Speaker
Description
Population III (Pop. III) stars are ideal candidates for the formation of intermediate-mass black holes (IMBHs, $m = 10^2-10^5\,\rm M_{\odot}$) due to their small mass loss and top-heavy initial mass function. On the other hand, the masses of these IMBHs are typically limited to a few hundred solar masses, restricting their potential as massive black hole seeds. Star cluster dynamics can overcome this limitation, and significantly enhance IMBH growth to higher masses (up to $10^4\,\rm M_{\odot}$).
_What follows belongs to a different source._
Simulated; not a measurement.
{"formula": "C11H10AuCl4N", "space_group": "P-1", "property": "spin–orbit splittings at the band edges", "method": {"name": "r²SCAN with spin–orbit coupling", "program": "dft", "known_error": "In our tests on 11 semiconductors with no atom heavier than tellurium, r²SCAN's split-off energies were typically 5% under the measured ones (in Carrier and Wei, arXiv:cond-mat/0403409), while its gaps are usually too narrow, and its spin splittings have had only one test against measurement (Sakano et al., arXiv:1205.3005)."}, "notes": ["The bands, and so the gap, were made self-consistent with spin–orbit coupling, with no atom moved.", "The crystal has an inversion, which with time reversal keeps every level twofold, so no band's spins are split.", "Coordinates of k are in the reciprocal axes of the conventional cell."], "caution": "The crystal's structure or ground state is in some doubt; see the notes after the results.", "values": {"r²SCAN_gap_without_the_coupling_eV": 1.08, "r²SCAN_gap_with_the_coupling_eV": 1.14, "valence_top_at": "near k = (0, 0.33, −0.33)", "conduction_bottom_at": "zone-boundary point k = (0, 0.5, 0)", "valence_spin_splitting_meV": 0, "valence_spin_splitting_coefficient_α_eV_Å": 0, "conduction_spin_splitting_meV": 0, "conduction_spin_splitting_coefficient_α_eV_Å": 0}, "structure": {"cell": {"a": 7.745, "b": 8.363, "c": 10.688, "alpha": 91.29, "beta": 107.41, "gamma": 98.28}, "sites": [["N", "2i", 0.151, 0.2852, 0.1403], ["H", "2i", 0.0544, 0.3532, 0.5642], ["H", "2i", 0.0677, 0.1235, 0.4186], ["H", "2i", 0.1289, 0.7423, 0.9515], ["H", "2i", 0.1466, 0.4674, 0.8567], ["H", "2i", 0.1375, 0.6972, 0.2852], ["H", "2i", 0.157, 0.1752, 0.0997], ["H", "2i", 0.3382, 0.5155, 0.7066], ["H", "2i", 0.3479, 0.7672, 0.456], ["H", "2i", 0.3698, 0.0669, 0.409], ["H", "2i", 0.4271, 0.3086, 0.2341], ["Au", "2i", 0.3801, 0.0708, 0.8369], ["C", "2i", 0.0115, 0.6631, 0.8871], ["C", "2i", 0.0176, 0.5133, 0.8335], ["C", "2i", 0.1429, 0.5777, 0.247], ["C", "2i", 0.186, 0.326, 0.561], ["C", "2i", 0.193, 0.1969, 0.4792], ["C", "2i", 0.3083, 0.3684, 0.2192], ["C", "2i", 0.3109, 0.5199, 0.2766], ["C", "2i", 0.3465, 0.4189, 0.6404], ["C", "2i", 0.3622, 0.1645, 0.4746], ["C", "2i", 0.4774, 0.7415, 0.4478], ["C", "2i", 0.4823, 0.6143, 0.3623], ["Cl", "2i", 0.0837, 0.0859, 0.8314], ["Cl", "2i", 0.2816, 0.8369, 0.7012], ["Cl", "2i", 0.3225, 0.943, 0.1549], ["Cl", "2i", 0.4804, 0.3077, 0.9687]], "relaxed_in": "r²SCAN+rVV10", "starting_structure": "a measured one from the Crystallography Open Database"}, "ground_state": {"method": "r²SCAN+rVV10", "program": "dft", "energy_above_hull_meV_per_atom": 164, "magnetic_order": "none"}, "notes_on_the_results": {"notes": ["Without the coupling, neither edge is a threefold level that lies clear of the other bands, so no split-off energy is given.", "The remaining notes are on the crystal's structure and ground state.", "Its volume ends 6% smaller than in the measured structure from which it began. The calculation leaves out thermal and zero-point expansion.", "In our tests on crystals of molecules, so narrow a gap in r²SCAN+rVV10 was typically 25 to 40% narrower than HSE06's."]}, "run_times": {"this_property": ["r²SCAN single point, 2 runs (54 atoms): 12 s (18 k-points) and 25 s (72 k-points) on 16 vCPUs (Intel Xeon).", "r²SCAN single point with band energies, 3 runs (54 atoms, 18 k-points): from 20 s (bands at 54 k-points) to 38 s (bands at 96 k-points) on 16 vCPUs (Intel Xeon), summing to 88 s.", "r²SCAN+SOC single point with band energies (54 atoms, 18 k-points, with a search for the band edges over many further k-points): 34 s on 16 vCPUs (Intel Xeon).", "Together these used 42 vCPU-minutes."]}}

This occurs through both runaway stellar mergers and hierarchical binary black hole (BBH) mergers, leading to the formation of increasingly massive black holes. In my talk, I will explore the properties of BBHs and IMBHs in Pop. III star clusters forming at $z>15$. To simulate these clusters, I used the N-body code PeTar-bseEmp, a state-of-the-art tool that accurately models star cluster dynamics within an external potential while integrating single and binary stellar evolution. I will show how the mass and density of the simulated clusters, and their subsequent evolution, have a significant impact on the formation channels and features of massive black hole seeds. Finally, I will examine the role of star cluster mergers in enhancing the binary black hole merger rate and driving the growth of central IMBHs.